▶ Extracted text

Treat alerts like comments

My thread here was featured in SRE weekly! It started with Jacob quote-tweeting my soon-to-be boss, Charity, whose thread is also worth reading:

tl;dr: page when users are unhappy. Be careful about paging on behavior that is anomalous but may or may not correspond to user pain. E.g... SLOs and error budgets.

This won't save you from everything (e.g., https://t.co/tZ6zVWjtUf) but it is good "modern" table stakes. https://t.co/SJb09Y0y88
— Jacob (@jhscott) January 16, 2020

After following the discussion a bit, I chimed in with my thoughts:

This might be oversimplifying, but I feel like system resiliency can follow a similar pattern to the traditional advice for commenting your code:

"Write your code so it doesn't need comments, and then comment it anyway."

(Not trying to start a flame war here, bear with me.)
— shelby reliability engineer (@shelbyspees) January 16, 2020

@mipsytipsy's thought experiment was essentially that:

Instrument and observe your code as if you don't have pager alerts. Then add pager alerts back in.

▶ Tasks and exercises
1. Look at the post on treating alerts like comments and state when, according to its tl;dr, one should page.
2. List every handle beginning with @ that appears in the post on treating alerts like comments.

▶ Recorded information

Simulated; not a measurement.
{"formula": "MnAsO4", "space_group": "P2_1/c", "property": "lattice thermal conductivity", "of": {"temperature_K": 600}, "method": {"name": "the phonons' Boltzmann equation with three-phonon, four-phonon and isotope scattering but none by spins, and wave-like tunnelling between branches, on forces from r²SCAN+U", "program": "The DFT code, phono3py 4.13 and FourPhonon 1.3, with our own scripts for the force constants", "known_error": "In our test of r²SCAN near 300 K on 7 crystals with such strongly damped phonons, it was typically a factor of 1.4 from the measured value, and mostly too low. None of those was a metal or a magnet, or held hydrogen."}, "notes": ["The conductivity is a mean over directions, for the perfect lattice as it is at 0 K, whether or not that survives to this temperature.", "The force constants were fitted to the forces in 70 randomly displaced supercells, with Born charges found by perturbation theory with PBEsol+U, on the crystal as relaxed in that, with a U of 3.9 eV on Mn.", "The forces are those of the ferromagnetic state that was calculated, at 0 K. Heat that the spins carry is left out, and so is their scattering of phonons. That scattering would lower the lattice's part, above all where the spins are disordered. In our test at 300 K, MnF₂, MnO and MnTe, and NiO and Fe₂O₃ with a U, came out at 0.7 to 1.4 times their measured conductivities, but Cr₂O₃ at 3.4 times.", "The strongest bonds set the cubic forces' share, which says little of a loosely held atom.", "The carriers' medians are weighted by the heat that each mode carries, and that of the free path needn't be the product of the other two. These medians follow whichever modes still carry the heat, so more scattering can raise them.", "Branches are counted from the lowest at each wavevector.", "The phonons' mesh has 225 wavevectors, and a listed mode's share of the heat is that of all its equivalent wavevectors together. The modes nearest Γ also stand for the longer waves that the mesh misses, so their shares, and those of the lowest frequencies, depend on the mesh. The four-phonon rates are sampled at random, so the lifetime and share of a mode that is scattered mostly that way can be far off.", "Tunnelling between branches is in the conductivity, and is left out of the shares of the heat and of the medians.", "An element's sites are numbered in the order in which the structure lists them.", "The heat capacity and the diffusivity too are the vibrations' alone.", "Wavevectors q are in the reciprocal axes of the conventional cell.", "The remaining notes are on the crystal's structure and ground state.", "In our tests on oxides, the gap in r²SCAN with a U missed measured ones by 0.5 eV on average, and was about as often too wide as too narrow.", "r²SCAN+U can choose the wrong magnetic order, or give one to a crystal that really has none."], "caution": "Some of these results are doubtful; see the notes after them.", "structure": {"cell": {"a": 4.806, "b": 8.964, "c": 7.993, "beta": 122.96}, "sites": [["Mn", "2a", 0, 0, 0], ["Mn", "2d", 0.5, 0, 0.5], ["As", "4e", 0.1825, 0.18, 0.7186], ["O", "4e", 0.1438, 0.1303, 0.2273], ["O", "4e", 0.1734, 0.6238, 0.9871], ["O", "4e", 0.2458, 0.1225, 0.9367], ["O", "4e", 0.4871, 0.6209, 0.7858]], "relaxed_in": "r²SCAN+U (U = 1.7 eV on Mn)", "starting_structure": "a measured one from the Crystallography Open Database"}, "values": {"conductivity_W_per_m_K": 2.0, "conductivity_by_axis_W_per_m_K": {"a": 2.1, "b": 2.1, "c": 2.3}, "principal_conductivities_W_per_m_K": [1.4, 2.1, 2.4], "isotopically_pure_conductivity_W_per_m_K": 2.0, "conductivity_in_100_nm_grains_W_per_m_K": 1.9, "conductivity_by_axis_within_one_100_nm_grain_W_per_m_K": {"a": 2.0, "b": 1.9, "c": 2.1}, "frequency_below_which_heat_is_carried_in_100_nm_grains_cm-1": {"50%": 90, "90%": 386}, "percent_of_heat_by_the_lowest_three_branches_in_100_nm_grains": 45, "lattice_thermal_diffusivity_mm2_per_s": 0.65, "isochoric_heat_capacity_MJ_per_m3_K": 3.1, "heat_carriers": {"median_free_path_nm": 4.0, "median_speed_km_per_s": 2.5, "median_lifetime_ps": 1.6, "percent_of_heat_capacity_that_carries_half_the_heat": 1.2}, "frequency_below_which_heat_is_carried_cm-1": {"50%": 73, "90%": 349}, "percent_of_heat_by_frequency_cm-1": {"0 to 50": 31, "50 to 100": 27, "100 to 150": 15, "150 to 200": 6, "200 to 250": 4, "250 to 300": 4, "300 to 350": 3, "350 to 400": 2, "400 to 450": 2, "450 to 500": 2, "over 500": 5}, "percent_of_heat_by_branch": {"1": 15, "2": 20, "3": 15, "4": 6, "5": 3, "6": 4, "7 to 72": 36}, "modes_that_carry_the_most_heat": [{"branch": 1, "at": "q = (0, 1/5, 0)", "equivalent_wavevectors": 2, "frequency_cm-1": 20, "speed_km_per_s": 2.5, "lifetime_ps": 34, "percent_of_heat": 3.3}, {"branch": 3, "at": "q = (0, 1/5, 0)", "equivalent_wavevectors": 2, "frequency_cm-1": 48, "speed_km_per_s": 5.7, "lifetime_ps": 6.1, "percent_of_heat": 3.2}, {"branch": 2, "at": "q = (1/9, 1/5, 0)", "equivalent_wavevectors": 4, "frequency_cm-1": 37, "speed_km_per_s": 3.1, "lifetime_ps": 10, "percent_of_heat": 3.2}, {"branch": 2, "at": "q = (0, 1/5, 0)", "equivalent_wavevectors": 2, "frequency_cm-1": 28, "speed_km_per_s": 3.6, "lifetime_ps": 13, "percent_of_heat": 2.8}, {"branch": 2, "at": "q = (1/9, 0, −1/5)", "equivalent_wavevectors": 2, "frequency_cm-1": 30, "speed_km_per_s": 3.2, "lifetime_ps": 14, "percent_of_heat": 2.8}, {"branch": 3, "at": "q = (1/9, 0, −1/5)", "equivalent_wavevectors": 2, "frequency_cm-1": 56, "speed_km_per_s": 5.8, "lifetime_ps": 4.2, "percent_of_heat": 2.8}, {"branch": 3, "at": "q = (0, 0, 1/5)", "equivalent_wavevectors": 2, "frequency_cm-1": 52, "speed_km_per_s": 5.5, "lifetime_ps": 4.2, "percent_of_heat": 2.6}, {"branch": 2, "at": "q = (0, 1/5, 1/5)", "equivalent_wavevectors": 4, "frequency_cm-1": 43, "speed_km_per_s": 3.3, "lifetime_ps": 6.9, "percent_of_heat": 2.4}], "heat_capacity_weighted_anharmonic_linewidth_percent_of_frequency": 6.0, "cubic_forces_at_classical_thermal_displacements_percent_of_harmonic": 22, "four_phonon_percent_of_heat_carrying_phonons_scattering": 25, "tunnelling_percent_of_conductivity": 38}, "ground_state": {"method": "r²SCAN+U", "program": "dft", "energy_above_hull_meV_per_atom": 0, "magnetic_order": "ferromagnetic"}, "notes_on_the_results": {"notes": ["The direction of the lowest principal value lies 22° from the normal to b and c.", "The conductivity would be 32% higher without four-phonon scattering, and unchanged in the relaxation-time approximation.", "Our own correction for the longest sound waves, which phono3py's mesh samples poorly, gives 9% of the conductivity.", "The grains' walls are taken to scatter every phonon. The conductivity in grains includes 0.76 W/(m K) of tunnelling, which was calculated again with the walls' scattering added to the modes' widths. The values by axis within one grain include tunnelling.", "Tunnelling isn't calculated again for the mean values without four-phonon scattering and with one isotope of each element, but is held at 0.76 W/(m K).", "By the fitted force constants, the lowest optical mode at Γ is 55 cm⁻¹, moving the atoms mostly along a, with 36% of its kinetic energy on O (14% on O3 and 11% on O4), 33% on Mn (20% on Mn1 and 13% on Mn2) and 31% on As; and the lowest mode of the waves that double the cell, at q = (0, 1/2, 0), is 41 cm⁻¹, moving the atoms mostly along a, with 35% of its kinetic energy on As, 35% on O (12% on O3) and 30% on Mn (17% on Mn1 and 13% on Mn2). A mode can be low because its atoms are heavy, so these shares needn't show which atom is held most loosely.", "At 600 K its phonons are strongly damped. Heat then also shifts their frequencies, which is left out, and can change the value by a third or more.", "A separate calculation of its harmonic spectrum, by frozen waves, found no imaginary mode at its own wavevectors."]}, "run_times": {"this_property": ["Drawing of randomly displaced supercells: 3 s on 4 vCPUs (Intel Xeon).", "r²SCAN+U single point, 74 runs (spin-polarised): from 24 s (72 atoms, 2×2×2 k-mesh) to 2.2 min (120 atoms, 12 k-points) on 16 vCPUs (AMD EPYC), summing to 68 min.", "PBEsol+U single point, 4 runs (24 atoms, spin-polarised): from 15 s (24 k-points, light settings) to 31 s (36 k-points) on 4 vCPUs (AMD EPYC), summing to 94 s.", "PBEsol+U single point (24 atoms, 144 k-points, spin-polarised): 18 s on 16 vCPUs (AMD EPYC).", "PBEsol+U search for the lowest filling of the orbitals, 2 runs (24 atoms, 12 k-points, spin-polarised, light settings): 13 to 23 s each on 4 vCPUs (AMD EPYC).", "PBEsol+U relaxation (24 atoms, 36 k-points, spin-polarised, 7 steps): 22 s on 16 vCPUs (AMD EPYC).", "PBEsol+U single point with band energies, 3 runs (24 atoms, 144 k-points, spin-polarised): from 26 s (bands at 22 k-points) to 39 s (bands at 86 k-points) on 16 vCPUs (AMD EPYC), summing to 94 s.", "PBEsol+U DFPT permittivity and Born charges with their ground state (24 atoms, 84 k-points, further k-points of its own for the field's response, spin-polarised): 2.3 min on 16 vCPUs (AMD EPYC).", "phono3py and FourPhonon, phonon Boltzmann transport with three-phonon scattering and randomly sampled four-phonon processes, after a fit of force constants to given forces (24 atoms, 225 three-phonon q-points): 7.4 min on 16 vCPUs (AMD EPYC).", "Together these used 21 vCPU-hours."]}}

▶ Response list
1. When users are unhappy.

2. @jhscott, @shelbyspees, @mipsytipsy